## [Required action]
Use the text on internal well-orders below to answer these questions.
1. What does it say internal well-orders are exactly?
2. In the line that starts with "def ConNF.InternallyWellOrdered", what type is x given?
3. In the last equation, what type does r have after "∃"?

A set in our model that is a well-order. Internal well-orders are exactly external well-orders, so we externalise the definition for convenience.

Equations

• ConNF.InternalWellOrder hβ hγ hδ r = IsWellOrder (↑(ConNF.ExternalRel hβ hγ hδ r).field) (InvImage (ConNF.ExternalRel hβ hγ hδ r) Subtype.val)

def ConNF.InternallyWellOrdered [Params] {α β γ δ : Λ} (hβ : ↑β < ↑α) (hγ : ↑γ < ↑β) (hδ : ↑δ < ↑γ) (x : TSet ↑γ) : Prop

Equations

• ConNF.InternallyWellOrdered hβ hγ hδ x = ({y : ConNF.TSet ↑δ | y ∈[hδ] x}.Subsingleton ∨ ∃ (r : ConNF.TSet ↑α), ConNF.InternalWellOrder hβ hγ hδ r ∧ x = ConNF.field hβ hγ hδ r)

## [Entries provided]
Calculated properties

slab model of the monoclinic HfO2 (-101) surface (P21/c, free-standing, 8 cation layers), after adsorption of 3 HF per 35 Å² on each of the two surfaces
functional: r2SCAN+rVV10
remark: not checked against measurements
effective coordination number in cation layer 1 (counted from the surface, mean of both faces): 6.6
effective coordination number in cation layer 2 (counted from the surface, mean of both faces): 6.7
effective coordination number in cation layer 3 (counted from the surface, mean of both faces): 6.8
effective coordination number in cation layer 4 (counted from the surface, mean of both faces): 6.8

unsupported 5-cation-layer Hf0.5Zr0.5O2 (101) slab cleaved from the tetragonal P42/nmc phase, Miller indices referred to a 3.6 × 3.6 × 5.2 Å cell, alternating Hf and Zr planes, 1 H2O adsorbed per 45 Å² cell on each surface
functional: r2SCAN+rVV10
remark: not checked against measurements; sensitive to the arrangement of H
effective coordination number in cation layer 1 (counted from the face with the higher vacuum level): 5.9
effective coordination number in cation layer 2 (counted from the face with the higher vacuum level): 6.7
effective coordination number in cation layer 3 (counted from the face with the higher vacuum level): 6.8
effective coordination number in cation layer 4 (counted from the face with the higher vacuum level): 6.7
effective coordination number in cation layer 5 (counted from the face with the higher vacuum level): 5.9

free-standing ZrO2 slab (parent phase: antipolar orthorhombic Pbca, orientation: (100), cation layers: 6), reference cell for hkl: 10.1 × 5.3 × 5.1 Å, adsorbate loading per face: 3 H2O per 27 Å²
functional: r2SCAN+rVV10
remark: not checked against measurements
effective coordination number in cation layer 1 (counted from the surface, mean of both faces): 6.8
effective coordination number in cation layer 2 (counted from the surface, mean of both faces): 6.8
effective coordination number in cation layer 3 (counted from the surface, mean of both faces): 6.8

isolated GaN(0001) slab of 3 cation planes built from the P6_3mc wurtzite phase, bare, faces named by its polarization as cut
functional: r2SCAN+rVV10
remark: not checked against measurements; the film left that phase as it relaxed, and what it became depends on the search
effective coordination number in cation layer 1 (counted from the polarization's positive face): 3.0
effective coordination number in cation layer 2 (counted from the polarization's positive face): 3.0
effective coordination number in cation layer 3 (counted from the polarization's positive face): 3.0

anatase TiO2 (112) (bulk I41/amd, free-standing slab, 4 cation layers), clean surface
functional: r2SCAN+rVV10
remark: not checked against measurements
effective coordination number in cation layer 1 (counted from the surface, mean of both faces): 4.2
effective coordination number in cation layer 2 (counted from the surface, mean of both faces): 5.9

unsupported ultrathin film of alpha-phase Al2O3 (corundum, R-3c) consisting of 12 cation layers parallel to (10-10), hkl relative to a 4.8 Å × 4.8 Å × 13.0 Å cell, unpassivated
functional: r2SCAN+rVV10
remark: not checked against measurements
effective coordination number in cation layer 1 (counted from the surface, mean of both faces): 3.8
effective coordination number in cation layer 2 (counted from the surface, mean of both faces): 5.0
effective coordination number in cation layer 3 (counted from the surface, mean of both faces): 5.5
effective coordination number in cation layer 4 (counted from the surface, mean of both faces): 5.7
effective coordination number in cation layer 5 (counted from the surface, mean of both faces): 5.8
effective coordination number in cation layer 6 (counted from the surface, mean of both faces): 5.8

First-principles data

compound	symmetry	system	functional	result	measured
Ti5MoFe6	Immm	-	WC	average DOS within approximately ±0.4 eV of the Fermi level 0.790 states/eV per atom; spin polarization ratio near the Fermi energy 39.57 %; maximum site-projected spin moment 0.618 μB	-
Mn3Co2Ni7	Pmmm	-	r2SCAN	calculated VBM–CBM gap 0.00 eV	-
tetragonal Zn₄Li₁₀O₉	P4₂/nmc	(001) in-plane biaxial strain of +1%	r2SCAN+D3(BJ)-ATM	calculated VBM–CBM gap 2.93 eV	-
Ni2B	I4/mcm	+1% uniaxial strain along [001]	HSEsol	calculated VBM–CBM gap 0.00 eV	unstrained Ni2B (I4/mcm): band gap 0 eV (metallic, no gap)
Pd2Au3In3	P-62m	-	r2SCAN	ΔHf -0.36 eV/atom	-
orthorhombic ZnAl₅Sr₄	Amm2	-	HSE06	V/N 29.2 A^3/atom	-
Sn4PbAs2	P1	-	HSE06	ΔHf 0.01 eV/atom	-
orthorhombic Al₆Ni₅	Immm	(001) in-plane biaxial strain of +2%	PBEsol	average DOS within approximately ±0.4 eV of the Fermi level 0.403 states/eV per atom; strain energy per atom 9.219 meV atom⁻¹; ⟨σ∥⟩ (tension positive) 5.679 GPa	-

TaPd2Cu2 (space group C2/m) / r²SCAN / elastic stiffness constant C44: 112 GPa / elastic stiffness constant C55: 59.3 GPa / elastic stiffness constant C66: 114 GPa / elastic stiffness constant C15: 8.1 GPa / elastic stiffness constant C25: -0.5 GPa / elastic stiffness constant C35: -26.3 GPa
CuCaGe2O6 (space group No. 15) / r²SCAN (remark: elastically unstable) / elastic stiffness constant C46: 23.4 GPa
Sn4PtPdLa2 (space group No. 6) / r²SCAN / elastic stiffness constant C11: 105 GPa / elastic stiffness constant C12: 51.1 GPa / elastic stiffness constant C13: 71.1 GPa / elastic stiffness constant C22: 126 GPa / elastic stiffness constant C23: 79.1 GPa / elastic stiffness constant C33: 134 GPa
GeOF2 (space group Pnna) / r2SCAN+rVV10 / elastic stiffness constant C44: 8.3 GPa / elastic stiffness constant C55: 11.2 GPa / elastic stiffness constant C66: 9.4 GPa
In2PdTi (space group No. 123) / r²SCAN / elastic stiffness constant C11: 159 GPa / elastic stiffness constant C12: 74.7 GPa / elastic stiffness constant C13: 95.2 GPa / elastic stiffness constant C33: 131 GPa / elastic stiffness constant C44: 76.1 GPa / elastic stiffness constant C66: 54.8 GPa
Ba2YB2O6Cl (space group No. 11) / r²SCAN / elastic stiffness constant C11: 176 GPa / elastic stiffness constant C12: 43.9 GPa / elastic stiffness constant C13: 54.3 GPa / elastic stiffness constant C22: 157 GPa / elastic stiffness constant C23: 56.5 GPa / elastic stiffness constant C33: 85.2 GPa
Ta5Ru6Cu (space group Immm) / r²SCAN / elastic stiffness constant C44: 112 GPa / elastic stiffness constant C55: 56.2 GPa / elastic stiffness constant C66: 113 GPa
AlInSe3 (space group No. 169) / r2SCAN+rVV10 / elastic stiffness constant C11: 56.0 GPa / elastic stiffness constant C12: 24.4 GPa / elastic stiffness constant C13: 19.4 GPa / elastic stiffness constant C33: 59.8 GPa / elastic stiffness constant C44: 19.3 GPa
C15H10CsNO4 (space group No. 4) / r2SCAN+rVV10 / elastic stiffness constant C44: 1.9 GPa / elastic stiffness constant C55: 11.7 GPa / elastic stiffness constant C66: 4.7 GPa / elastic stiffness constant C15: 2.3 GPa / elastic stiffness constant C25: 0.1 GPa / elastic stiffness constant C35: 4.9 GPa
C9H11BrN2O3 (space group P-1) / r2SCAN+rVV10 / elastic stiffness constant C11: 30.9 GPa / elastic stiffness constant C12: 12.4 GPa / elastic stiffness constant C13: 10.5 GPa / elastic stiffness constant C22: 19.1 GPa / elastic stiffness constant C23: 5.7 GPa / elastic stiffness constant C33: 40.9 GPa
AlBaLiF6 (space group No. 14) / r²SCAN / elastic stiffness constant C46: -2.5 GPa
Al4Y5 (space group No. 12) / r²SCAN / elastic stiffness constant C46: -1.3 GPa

## [Result of the exercise]
1. External well-orders.
2. TSet ↑γ
3. ConNF.TSet ↑α